Although not technically pianos, the following are electric harpsichords and clavichords.
Baldwin's "Solid-Body Electric Harpsichord" or "Combo Harpsichord" is an aluminum-framed instrument of fairly traditional form, with no soundboard and with two sets of electromagnetic pickups, one near the plectra and the other at the strings' midpoint. The instrument's sound has something of the character of an electric guitar, and has occasionally been used to stand in for one in modern chamber music. Roger Penney of Bermuda Triangle Band worked on the design and development of the original instrument for the Cannon Guild Company, a premier harpsichord maker located in Cambridge Massachusetts. This instrument had an aluminium bar frame, a spruce wood soundboard, bar magnetic pickups, and a Plexiglas openable lid. The prototypes and design were sold to Baldwin who made some modifications, and then manufactured the instrument under their own name.
Hohner's "Clavinet" is essentially an electric clavichord.

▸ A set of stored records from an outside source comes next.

*AlH(CH<sub>3</sub>)Cl → *AlH(CH<sub>3</sub>) + *Cl on Al<sub>3</sub>Ta(110) (Al-terminated); optB88-vdW//rev-vdW-DF2 (remark: this method puts whole depositions too far uphill); reaction energy at infinite separation of the adsorbed species: 0.47 eV
reaction Al(acac)(CH3)* → Al(acac)* + CH3* on Al-terminated θ-CuAl2(001), acac: acetylacetonate; r2SCAN+rVV10//rev-vdW-DF2 (remark: this method puts whole depositions too far uphill; the surface itself rearranges); reaction energy at infinite separation of the adsorbed species: 0.96 eV
organosilica glass (SiCOH) with Si:CH3 = 3:2 (model composition Si<sub>27</sub>C<sub>18</sub>O<sub>45</sub>H<sub>54</sub>), reaction Si-CH3 + H2O → Si-OH + CH4 of one molecule with one Si-CH3 bond, at one 1.83 Å bond picked as typical, with the attacked Si bonded to 3 O and 1 C, and the leaving C to 3 H and 1 Si at angles of 108°, 111° and 113° to the bond; PBE0-D3(BJ) on r2SCAN+rVV10 geometries (remark: the same calculation in r2SCAN+rVV10 missed its lab check on reaction energies; the glass is a bond-switching model); E(reacted glass) + E(gas-phase by-product) − E(pristine glass) − E(gas-phase reactant): -1.18 eV
fragmentation of adsorbed CH<sub>3</sub>OH into CH<sub>3</sub> and OH adspecies on Si-terminated t-MoSi<sub>2</sub>(112); rev-vdW-DF2 (remark: not checked against measurements); reaction energy at infinite separation of the adsorbed species: -2.19 eV
m-HfO<sub>2</sub>(-111) with surface hydroxyls present as bridging OH (2.3 nm⁻²) and terminal OH (2.3 nm⁻²), reaction aniline → NHPh* + H* (by N-H scission), 1.31 nm² cell; HSE06-D3(BJ)//r2SCAN+rVV10 (remark: not checked against measurements; the reference surface relaxed to a lower form; the surface rearranged as it relaxed); reaction energy from the separated reactants to the adsorbed products, with the surface annealed: -1.12 eV
amorphous Al<sub>2</sub>O<sub>3</sub> with 7.2 OH/nm², reaction O-H* + Mo(PhEt)2 → O-Mo(PhEt)(PhEt·H)* (Mo(PhEt)2 = bis(ethylbenzene)molybdenum) at a full inhibitor layer of ethanol (bound by EtOH + OH* → C2H5O* + H2O; 5.4 per nm²), 1.11 nm² cell; HSE06-D3(BJ)//r2SCAN+rVV10 (remark: not checked against measurements; a spectator ligand has slipped on or left its metal; one patch of a glass that a learned potential made; the slab has a lower form); reaction energy from the separated reactants to the adsorbed products: 2.74 eV
CHOH* → CH* + OH* over the Si-terminated (011) facet of RhSi (MnP-type structure, b < a < c); RPBE//rev-vdW-DF2 (remark: not checked against measurements); reaction energy at infinite separation of the adsorbed species: -0.81 eV
otherwise H-covered GaN(0001)-(2×2) N-adatom surface, reaction SiH3* + H* → SiH4(g) (recombinative desorption) at an adatom and the nearest rest atom (N-SiH3 and Ga-H), 1.05 nm² cell; rev-vdW-DF2//r2SCAN+rVV10 (remark: not checked against measurements); energy of reaction to the separated products: 3.27 eV; reaction energy ΔE before by-product desorption, products adsorbed: 2.81 eV; product desorption energy: 0.46 eV
otherwise clean Si(001)-2×1, reaction Cl* + H* → HCl(g) (recombinative desorption) at the two atoms of one dimer (Si-Cl and Sn-H), 2.36 nm² cell; RPBE//r2SCAN+rVV10 (remark: not checked against measurements); energy of reaction to the separated products: 1.44 eV; reaction energy ΔE before by-product desorption, products adsorbed: 1.45 eV; product desorption energy: -0.01 eV
reaction Co(iPr-dad)2* → Co(CH3CH(CH3)NCHCHNC(CH3)CH3)(iPr-dad)* + H* on Al/Co-terminated CoAl(110), iPr-dad: 1,4-diisopropyl-1,4-diazabutadiene; RPBE//rev-vdW-DF2 (remark: this method puts whole depositions too far uphill; the program warned about an electronic state); reaction energy at infinite separation of the adsorbed species: -1.59 eV
bare copper(111), reaction AlMe3 → AlMe2* + Me* (AlMe3 = trimethylaluminium), 0.88 nm² cell; rev-vdW-DF2//r2SCAN+rVV10 (remark: not checked against measurements); reaction energy from the separated reactants to the adsorbed products: -0.72 eV
rearrangement of adsorbed Ta(NH<sub>3</sub>)F<sub>5</sub> to adsorbed Ta(NH<sub>2</sub>)(HF)F<sub>4</sub> on the N-terminated (10-11) surface of ε-TaN; optB88-vdW//rev-vdW-DF2 (remark: this method puts whole depositions too far uphill); reaction energy at infinite separation of the adsorbed species: 1.14 eV
CH<sub>3</sub>CH(CH<sub>3</sub>)O + N<sub>2</sub>H<sub>4</sub> → CH<sub>3</sub>CH(CH<sub>3</sub>)OH + NH<sub>2</sub>NH reaction with all species adsorbed on N/Ti-terminated TiN(100); r2SCAN+rVV10//rev-vdW-DF2 (remark: not checked against measurements); reaction energy at infinite separation of the adsorbed species: 0.63 eV
reaction Rh(C2H4)2(acac)* → Rh(CH3C(O)CHC(CH2)O)(C2H4)2* + H* on Rh(111), acac: acetylacetonate; r2SCAN+rVV10//rev-vdW-DF2 (remark: this method puts whole depositions too far uphill; the slab's lower magnetic state isn't used); reaction energy at infinite separation of the adsorbed species: -0.42 eV
the reaction cyclo[CH(Si)CHCHCHCH]* → (Cp)* + Si* on Si-terminated C54-TiSi2(111); RPBE//rev-vdW-DF2 (remark: not checked against measurements; the surface itself rearranges); reaction energy at infinite separation of the adsorbed species: -0.31 eV
dissociation of adsorbed CH<sub>2</sub>C(C)CH<sub>2</sub> into adsorbed CH<sub>2</sub>CC and CH<sub>2</sub> on the Al-terminated RuAl(100) surface; RPBE//rev-vdW-DF2 (remark: not checked against measurements); reaction energy at infinite separation of the adsorbed species: 1.05 eV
First-principles data

Task: estimate the optPBE-vdW result for In<sub>3</sub>Al in Cmmm.
Answer: near-Fermi-level density of states (DOS, window half-width ≈ 0.2 eV) 0.461 states/eV per atom

Q: What does r2SCAN+rVV10 give for MgMnCo<sub>2</sub> in P4/mmm ((001) biaxial strain, ε = -2.25%)?
A: The near-Fermi-level density of states (DOS, window half-width ≈ 0.2 eV) is 0.757 states/eV per atom, the average v<sub>F</sub> is 2.608 10⁵ m/s, the spin polarisation near the Fermi level is 10.63 %, the maximum atom-resolved spin moment is 2.493 μ_B, the strain energy is 9.218 meV/atom and the half-trace of the in-plane stress tensor (compression negative) is -5.439 GPa.

Task: estimate the HSEsol result for In<sub>4</sub>NP<sub>3</sub> in R3m ((0001) biaxial strain, ε = +1%) (remark: doubtful: the average over energy may be far from the value at the Fermi level itself, and can even change the other way).
Answer: near-Fermi-level density of states (DOS, window half-width ≈ 0.2 eV) 0.031 states/eV per atom

Task: estimate the optB88-vdW result for SrMgZn<sub>2</sub>Ga<sub>2</sub> in P-3m1.
Answer: near-Fermi-level density of states (DOS, window half-width ≈ 0.2 eV) 0.390 states/eV per atom

Q: What does DFT (r2SCAN) give for tungsten diphosphide (WP<sub>2</sub>) in Cmc2<sub>1</sub> ((100) biaxial strain, ε = +2%)?
A: The near-Fermi-level density of states (DOS, window half-width ≈ 0.2 eV) is 0.160 states/eV per atom, the strain energy is 15.54 meV/atom and the half-trace of the in-plane stress tensor (compression negative) is 8.165 GPa.

Task: estimate the DFT (PBEsol) result for TiRh<sub>5</sub> in Cmmm.
Answer: near-Fermi-level density of states (DOS, window half-width ≈ 0.2 eV) 1.071 states/eV per atom, Hill shear modulus 149.2 GPa, E<sub>VRH</sub> 377.9 GPa, Poisson's ratio from the Hill-averaged bulk and shear moduli 0.266, longitudinal wave velocity of the polycrystalline aggregate 6.413 km s⁻¹ and aggregate shear-wave velocity V<sub>S</sub> 3.620 km s⁻¹

Task: estimate the hybrid DFT (HSE06) result for W6IrNi in Pm-3 (on the lattice of Nb6IrNi).
Answer: near-Fermi-level density of states (DOS, window half-width ≈ 0.2 eV) 0.943 states/eV per atom

Q: What does AM05 give for La<sub>2</sub>Pt<sub>2</sub>SbP in P3m1?
A: The near-Fermi-level density of states (DOS, window half-width ≈ 0.2 eV) is 0.418 states/eV per atom.

Task: estimate the DFT (PBEsol) result for Mn2GaGe in Fm-3m.
Answer: near-Fermi-level density of states (DOS, window half-width ≈ 0.2 eV) 0.851 states/eV per atom, average v<sub>F</sub> 3.269 10⁵ m/s, spin polarisation near the Fermi level -68.86 %, Hill shear modulus 53.02 GPa, E<sub>VRH</sub> 144.9 GPa and second-order elastic constant C<sub>11</sub> 230.3 GPa

Q: What does r2SCAN+SOC give for RhPtCu4 in P4/mmm?
A: The near-Fermi-level density of states (DOS, window half-width ≈ 0.2 eV) is 0.737 states/eV per atom.

Task: estimate the DFT (PBEsol) result for ScPt2Zn3 in P6/mmm (+0.5% biaxial strain in the (0001) plane).
Answer: near-Fermi-level density of states (DOS, window half-width ≈ 0.2 eV) 0.551 states/eV per atom, strain energy 0.645 meV/atom and half-trace of the in-plane stress tensor (compression negative) 1.213 GPa

Task: estimate the DFT (PBEsol) result for Mg<sub>2</sub>CdZnTe<sub>4</sub> in R3m.
Answer: near-Fermi-level density of states (DOS, window half-width ≈ 0.2 eV) 0.330 states/eV per atom

Task: estimate the AM05 result for SrAuIn<sub>2</sub>Ge in I4mm.
Answer: near-Fermi-level density of states (DOS, window half-width ≈ 0.2 eV) 0.268 states/eV per atom

Q: What does DFT (r2SCAN) give for FeCu<sub>2</sub>Ga<sub>4</sub> in I4/mmm ((100) biaxial strain, ε = -3%)?
A: The near-Fermi-level density of states (DOS, window half-width ≈ 0.2 eV) is 0.467 states/eV per atom and the half-trace of the in-plane stress tensor (compression negative) is -8.825 GPa.

Q: What does MS2 give for Y3PtAl3Sn2 in P-62m (on the lattice of Y3CoAl3Sn2)?
A: The near-Fermi-level density of states (DOS, window half-width ≈ 0.2 eV) is 0.475 states/eV per atom.

Task: estimate the SOGGA11 result for Ta2C in P-31m.
Answer: near-Fermi-level density of states (DOS, window half-width ≈ 0.2 eV) 0.353 states/eV per atom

A rubber pad under each key presses the string onto a metal anvil, causing the "fretted" portion of the string to vibrate. When the key is released, the whole string is theoretically free to vibrate but is immediately damped by yarn woven across the tuning machine-head end. Two electromagnetic single-coil pickups, one under and one over the strings, detect the vibrations which are then pre-amplified and filtered in preparation for amplification by a guitar amp.